We review de novo a district court's award of summary judgment in an IDEA case. A.C. ex rel. M.C. v. Bd. of Educ., 553 F.3d 165, 171 (2d Cir. 2009). In doing so, we recognize that "the role of the federal courts in reviewing state educational decisions under the IDEA is 'circumscribed.'" Gagliardo v. Arlington Cent. Sch. Dist., 489 F.3d 105, 112 (2d Cir. 2007) (quoting Muller v. Comm. on Special Educ., 145 F.3d 95, 101 (2d Cir. 1998)). "A reviewing court must engage in an independent review of the administrative record and make a determination based on a preponderance of the evidence. But such review is by no means an invitation to the courts to substitute their own notions of sound educational policy for those of the school authorities which they review." M.H. v. N.Y.C. Dep't of Educ., 685 F.3d 217, 240 (2d Cir. 2012) (internal quotation marks and citations omitted).

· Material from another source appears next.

According to ML-r²SCAN, ZrRh6Sn3Au (I4mm) has a visible light transmittance of a 10 nm film of 21.7 %. According to ML-r²SCAN, LaCr3N (Pm-3m) has an energy gain of the FM state over the most stable alternative spin configuration of -221 meV per magnetic atom. According to ML-r²SCAN, Au2Si3Bi (Cmcm) has an ω_p,max of 4.75 eV. According to ML-HSE06 with spin–orbit coupling, an In0.375Al0.625P/GaAs0.3125P0.6875 heterostructure grown on GaAs0.3125P0.6875(110) has an estimated E_g(GaAs0.3125P0.6875) of 2.07 eV. According to ML-r2SCAN+U, TbCrO4 (I4_122) has a mean atomic volume of 13.3 Å³/atom. According to ML-r²SCAN, Sr3Al2O7 (I4/mmm) has a lowest principal unscreened plasma frequency of 1.02 eV. According to ML-r²SCAN, Ca2Hf2Ti4S11 (P2/m) has an elastic tensor component C44 of 38.2 GPa. At the ML-r2SCAN+rVV10 level, Pu2Ag9Br11F6 (P3m1) shows an avg. Im ε_inter for λ from 800 to 2500 nm of 1.4. According to ML-r2SCAN with HSE06 band edges, a substitutional nitrogen impurity at the oxygen site (N_O) in SrY2Si3O10 (P-1) (in the growth regime where the defect forms most readily) (remark: further charges may be stable) has a formation energy (charge -1, Fermi level at VBM) of 4.83 eV. According to ML-r²SCAN, Hf8IrGe3 (P4/mmm) has a reflectance at 450 nm of 48.6 %. At the ML-r²SCAN level, V7Ag (I4/mmm) shows a visible light transmittance of a 10 nm film of 20.1 %. According to ML-r²SCAN, SrY5Co5Pd9 (Cmmm) has a Debye temperature θ_D of 273 K. At the ML-r2SCAN+rVV10 and r2SCAN level, CuYSiSe4 (I-4) shows a (e_31,f²/ε)_max of 5.52 GPa. At the ML-r²SCAN level, LaMg5SnPd8 (I4/mmm) shows a product of electrical resistivity ρ and carrier mean free path λ of 15.4 ×10⁻¹⁶ Ω m². At the ML-r2SCAN+rVV10 level, Ba6Al2ZnGa3Ir6 (Ibam) shows an ω_p,max of 2.76 eV. According to ML-r²SCAN, Ag2AsSe3 (Imm2) has a spectral extent of optical hyperbolicity of 0.487 eV. At the ML-r²SCAN level, IrPtAuIn (F-43m) shows a transverse speed of sound of 1.53 km/s. At the ML-r²SCAN level, Sc2Cu3Si (P6_3/mmc) shows a LSPR quality factor −ε′/ε″ (λ = 633 nm) of 0.11. At the ML-r2SCAN+rVV10 level, NdYTe (P4/nmm) shows a mean atomic volume of 29.8 Å³/atom. According to ML-r²SCAN, LiAlSiS4 (C222_1) (absolute temperature 300 K) has a percentage contribution of four-phonon processes to the scattering of heat-carrying phonons of 10.8. According to ML-r2SCAN+rVV10, against HSE06's band edges, a substitutional copper impurity at the tellurium site (Cu_Te) in ordered Mg0.5Cd0.5Te (P-4m2) has an ionization energy of the deepest defect level, measured from the nearer band edge of 0.99 eV. At the ML-HSE level, AmZnO(AsO4) (P-1) shows a refractive index (RI) of 1.89. According to ML-r²SCAN, YbSi2Ni5W (P-1) has an imaginary part of the relative permittivity at 633 nm of 22.7. According to ML-r²SCAN, La2RhW4Ge3 (P-4m2) has a solar absorptance α_s (opaque) of 45.6 %.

A parent challenging an Individualized Education Program ("IEP") is entitled to reimbursement of private school tuition if: 1) the services offered by the district were inadequate to provide an appropriate public education; 2) the services selected by the parents were appropriate to the child's needs; and 3) equitable considerations support the claim. See Sch. Comm. of Town of Burlington, Mass. v. Dep't of Educ. of Mass., 471 U.S. 359, 368-74 (1985); Walczak v. Fl. Union Free Sch. Dist., 142 F.3d 119, 129 (2d Cir. 1998).

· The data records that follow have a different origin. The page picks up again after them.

ML-HSE06 predicts that Li(H3AsO4)(H2AsO4) (space group P21/c) has an estimated Eg (with SOC) of 6.22 eV.
ML-r²SCAN+U predicts that SrCo3(P2O7)2 (space group C2/m) has a C66 of 52.2 GPa.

a Ti₃Ga contact on InAs(110) was studied in ML-r²SCAN, where its specific interfacial energy equals 0.07 J/m2.
Within ML-r²SCAN, Mg2Cu on Ge(110) is found to have a specific interfacial energy of 0.46 J/m2.
NbH2 on Si(001) was studied in ML-r²SCAN, where its specific interfacial energy equals 1.11 J/m2.
an Ag₃Sb contact on InAlP₂(001) was studied in ML-r²SCAN, where its specific interfacial energy equals 0.60 J/m2.
a ZrW₂ contact on GaSb(110) was studied in ML-r²SCAN, where its specific interfacial energy equals 0.51 J/m2.
Within ML-r²SCAN, a CrB contact on ZnO(0001̄) is found to have a specific interfacial energy of 1.24 J/m2.
Within ML-r²SCAN, a PdCu contact on BP(001) is found to have a specific interfacial energy of 0.63 J/m2.
a PtSn₂ contact on Si(110) was studied in ML-r²SCAN, where its specific interfacial energy equals 0.62 J/m2.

# Values estimated by a neural network for materials that may not exist

1. In$_{2}$Al$_{3}$AgLa$_{3}$ in P$\bar{6}$2m, #189: ML-r²SCAN elastic constant (C11) 84 GPa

# Machine-learning estimates for possibly hypothetical materials

When trigonal SrMg2N2 (10-11) grown on cubic NdPdBi (110), fit 2 is calculated with ML-r²SCAN+rVV10 (remark: this method failed a lab check), the ideal work of separation (W_sep) is 0.96 J/m².
When P-43m Cu3VS4(110) on P42/mnm SnO2(110) is calculated with ML-r²SCAN+rVV10 (remark: this method failed a lab check), the ideal work of separation (W_sep) is 0.96 J/m².
When cubic LaPt2 (111) grown on rhombohedral Sb2Te3 (0001) is calculated with ML-r²SCAN+rVV10 (remark: this method failed a lab check), the ideal work of separation (W_sep) is 1.84 J/m².
When Fm-3m NaF(100) on R-3m CuCrO2(1-102) is calculated with ML-r²SCAN+rVV10 (remark: this method failed a lab check), the ideal work of separation (W_sep) is 0.70 J/m².
We ran ML-r²SCAN+rVV10 on F-43m AlP(110) on Fd-3m ZnAl2O4(110) (remark: this method failed a lab check) and found that its ideal work of separation (W_sep) is 1.80 J/m².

In regard to spoliation, sanctions may be imposed if: 1) "the party having control over the evidence had an obligation to preserve it at the time it was destroyed;" 2) "the records were destroyed with a culpable state of mind;" and 3) "the destroyed evidence was relevant to the party's claim or defense such that a reasonable trier of fact could find that it would support that claim or defense." Zubulake v. UBS Warburg LLC, 229 F.R.D. 433, 430 (S.D.N.Y. 2004) (citing Byrnie v. Town of Cromwell, 243 F.3d 93, 107-12 (2d Cir. 2001)).

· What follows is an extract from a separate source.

Q: What does ML-r2SCAN+rVV10 and r2SCAN give for BiSiTe3 (space group R-3)?
A: The polaronic binding energy of a conduction electron is 6 meV.

Q: What does ML-DFT (r2SCAN) give for Sc2V3Mo (space group R-3m)?
A: The maximum Drude plasma frequency is 3.52 eV.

We have conducted an independent and de novo review of the record. For substantially the reasons stated by the district court in its thorough opinion of March 29, 2013, we conclude that 1) the proposed IEPs for the 2008-09 and 2009-10 school years were adequate to afford B.W. an appropriate public education, and 2) the school district did not engage in spoliation of evidence.
Because we conclude that there is no evidence in the record to support the parents' spoliation claim, we need not, and do not, decide whether spoliation claims are cognizable in the context of IDEA appeals.
For the foregoing reasons, and finding no merit in the appellants' other arguments, we hereby AFFIRM the judgment of the district court.